#The platform everything runs on
The homelab is the substrate for all the other projects. Every legal AI tool, every agent session, every deployment runs here. It started as “run a few self-hosted services” and became a production infrastructure platform with serious operational patterns.
#Architecture
Two-node k3s cluster with zero-NodePort architecture: every service gets a stable VIP via MetalLB L2 load balancing rather than relying on node port assignments that change when pods move. Stable service addresses are the single most important reliability improvement for a small cluster — they’re the difference between runbooks that work and runbooks that need updating after every node restart.
90+ services across the cluster, spanning every project listed on this site plus the operational infrastructure that keeps it all running: CI/CD, container registry, secret management, DNS, monitoring.
#Seven-layer monitoring
The monitoring architecture is seven independent layers, each with exclusive scope. The design rule was strict: no tool probes the same endpoint as another tool. Overlapping probes fire duplicate alerts and dilute signal. Each layer owns its domain:
- Infrastructure connectivity (Blackbox Exporter)
- Service-layer HTTP health (Uptime Kuma)
- Network devices and SNMP (LibreNMS)
- Workload metrics (Prometheus/Grafana)
- Per-node real-time anomaly detection (Netdata)
- SIEM and host intrusion detection (Wazuh)

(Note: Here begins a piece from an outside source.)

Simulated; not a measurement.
{"formula": "MgB7", "space_group": "Imma", "property": "Seebeck coefficient against doping and temperature", "of": {"carriers": "holes"}, "method": {"name": "Boltzmann equation at a constant relaxation time, on HSE06's bands with spin–orbit coupling, as our own script fitted them to its levels and r²SCAN's", "program": "The DFT code and BoltzTraP2 26.3.1", "known_error": "In our only tests with gaps over 1 eV in r²SCAN, on three oxides and TiCoSb, whose gaps reach 2.2 eV, it fell short of all 14 measured coefficients, typically by a third."}, "notes": ["BoltzTraP2 interpolated the bands from 443 k-points that symmetry leaves distinct, and misses further points near the edges by about 1 meV.", "Each mass is that of one parabolic band with as many holes and the same conductivity or Seebeck coefficient.", "The values without an axis are for grains of all orientations side by side.", "While one sign of carrier conducts, the coefficient depends on how the relaxation time changes with energy, and not on its length. The second set of values has scattering in proportion to the density of states, which in doped crystals missed measurements by more, nearly always falling short, and sometimes had the wrong sign.", "The highest power factor is sought among the dopings of 10¹⁷ to 10²¹ per cm³ that give the coefficient the carriers' own sign, and leave the Fermi level within 0.5 eV of the gap.", "Doping only moves the Fermi level in the static crystal's bands, which is crude at 10²¹ per cm³. Phonon drag and polarons are left out, and whether the crystal can be so doped or so heated isn't calculated.", "The remaining notes are on the crystal's structure and ground state.", "The gap in r²SCAN is typically 20 to 30% too narrow, by our tests."], "values": {"net_doping_per_cm3": [1e+18, 1e+19, 1e+20, 1e+21], "seebeck_coefficient_microvolt_per_K": {"300 K": [633, 435, 240, 70], "600 K": [706, 508, 311, 124], "900 K": [750, 552, 354, 164]}, "seebeck_coefficient_with_scattering_by_density_of_states_microvolt_per_K": {"300 K": [585, 388, 200, 39], "600 K": [663, 465, 268, 83], "900 K": [706, 508, 310, 119]}, "seebeck_coefficient_by_axis_microvolt_per_K": {"a": {"300 K": [628, 430, 240, 90], "600 K": [726, 528, 332, 151], "900 K": [775, 577, 379, 188]}, "b": {"300 K": [629, 431, 236, 61], "600 K": [697, 499, 301, 112], "900 K": [741, 542, 345, 155]}, "c": {"300 K": [645, 446, 247, 66], "600 K": [702, 504, 305, 111], "900 K": [738, 540, 342, 147]}}, "conductivity_over_relaxation_time_1e18_per_ohm_m_s": {"300 K": [0.029, 0.29, 2.9, 26], "600 K": [0.025, 0.25, 2.5, 22], "900 K": [0.021, 0.21, 2.1, 19]}, "conductivity_over_relaxation_time_by_axis_1e18_per_ohm_m_s": {"a": {"300 K": [0.022, 0.22, 2.1, 21], "600 K": [0.021, 0.21, 2.1, 20], "900 K": [0.02, 0.2, 1.9, 19]}, "b": {"300 K": [0.039, 0.39, 3.9, 33], "600 K": [0.033, 0.33, 3.2, 27], "900 K": [0.027, 0.27, 2.6, 22]}, "c": {"300 K": [0.025, 0.25, 2.6, 24], "600 K": [0.023, 0.23, 2.2, 19], "900 K": [0.018, 0.18, 1.8, 15]}}, "fermi_level_below_the_valence_band_top_eV": {"300 K": [-0.12, -0.06, 0.0, 0.12], "600 K": [-0.31, -0.19, -0.06, 0.09], "900 K": [-0.51, -0.33, -0.15, 0.06]}, "conductivity_mass_in_electron_masses": {"300 K": [0.98, 0.98, 0.98, 1.1], "600 K": [1.1, 1.1, 1.1, 1.3], "900 K": [1.3, 1.3, 1.3, 1.5]}, "seebeck_mass_in_electron_masses": {"300 K": [3.0, 3.0, 2.9, 2.4], "600 K": [2.6, 2.6, 2.6, 2.3], "900 K": [2.4, 2.4, 2.4, 2.3]}, "highest_power_factor_over_relaxation_time_1e10_W_per_m_K2_s": {"300 K": 20, "600 K": 37, "900 K": 51}, "doping_at_that_power_factor_per_cm3": {"300 K": 3e+20, "600 K": 5e+20, "900 K": 9e+20}, "seebeck_coefficient_at_that_power_factor_microvolt_per_K": {"300 K": 158, "600 K": 174, "900 K": 176}, "gap_of_these_bands_eV": 2.16}, "structure": {"cell": {"a": 5.957, "b": 10.436, "c": 8.1}, "sites": [["Mg", "4c", 0.25, 0.25, 0.25], ["Mg", "4e", 0, 0.25, 0.6348], ["B", "8h", 0, 0.0825, 0.1761], ["B", "8h", 0, 0.1411, 0.3843], ["B", "8h", 0, 0.1662, 0.9755], ["B", "16j", 0.1557, 0.0637, 0.8368], ["B", "16j", 0.2468, 0.078, 0.0447]], "relaxed_in": "r²SCAN", "starting_structure": "a measured one from the Crystallography Open Database"}, "ground_state": {"method": "r²SCAN", "program": "dft", "energy_above_hull_meV_per_atom": 0, "magnetic_order": "none"}, "notes_on_the_results": {"notes": ["The bands are r²SCAN's, corrected by a fit to HSE06's own levels at 38 k-points. Near the edges the fit misses a point that is left out of it by about 7 meV, on average.", "The bands have a gap of 2.16 eV, against a gap of 1.69 eV in r²SCAN with spin–orbit coupling.", "Within 0.3 eV of their top, the valence bands have maxima at a point near k = (0.15, 1, 0.01) (2 valleys), at the zone-boundary point k = (0, 0.5, 0.5) (2 valleys, 0.01 eV lower), at the zone-boundary point k = (0, 1, 0) (one valley, 0.06 eV lower), at a point near k = (0.04, 0, 0.23) (one valley, 0.21 eV lower) and further off at other points. Here k is in the reciprocal axes of the conventional cell. Near the conduction band's bottom the fit misses one of HSE06's own levels by 26 meV. Valleys with a barrier of under 15 meV between them count as one."]}, "run_times": {"this_property": ["r²SCAN+SOC single point with band energies, 8 runs (32 atoms, 45 k-points): from 48 s (bands at 7 k-points) to 4.6 min (bands at 96 k-points) on 16 vCPUs, summing to 14 min.", "Gaussian-process model of a hybrid's correction to the bands, 3 runs: 2 to 3 s each on 4 vCPUs (Intel Xeon), summing to 7 s.", "HSE06+SOC single point with band energies, 3 runs (32 atoms, 3×3×3 k-mesh, light settings): from 6.2 min to 16 min (both of those: bands at 9 k-points) on 16 vCPUs, summing to 36 min.", "BoltzTraP2, band interpolation and Boltzmann transport (32 atoms, 10 bands, 443 irreducible k-points): 5 s on 4 vCPUs (Intel Xeon).", "BoltzTraP2, band interpolation and search for valleys (32 atoms, 10 bands, 443 irreducible k-points): 3 s on 4 vCPUs (Intel Xeon).", "Together these used 13 vCPU-hours."]}}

- Container runtime security (Falco)
Early on there were two tools probing the same endpoints and firing duplicate alerts. The fix wasn’t better deduplication — it was drawing hard boundaries. That single design decision cut alert noise by roughly half.
#Auto-remediation
The auto-remediation pipeline deliberately refuses to restart OOMKilled pods. An OOMKilled pod needs a memory limit change, not a restart. Restarting it is papering over a real problem and will generate the same alert two minutes later. The pipeline fixes what it can fix confidently, escalates after two failed attempts, and gets out of the way for everything else.
#Why it’s worth documenting
One person operating 90+ production services with seven-layer monitoring and automated remediation is the concrete answer to “what can AI-augmented operations actually do?” This isn’t a demo. It’s the platform that runs everything on this site.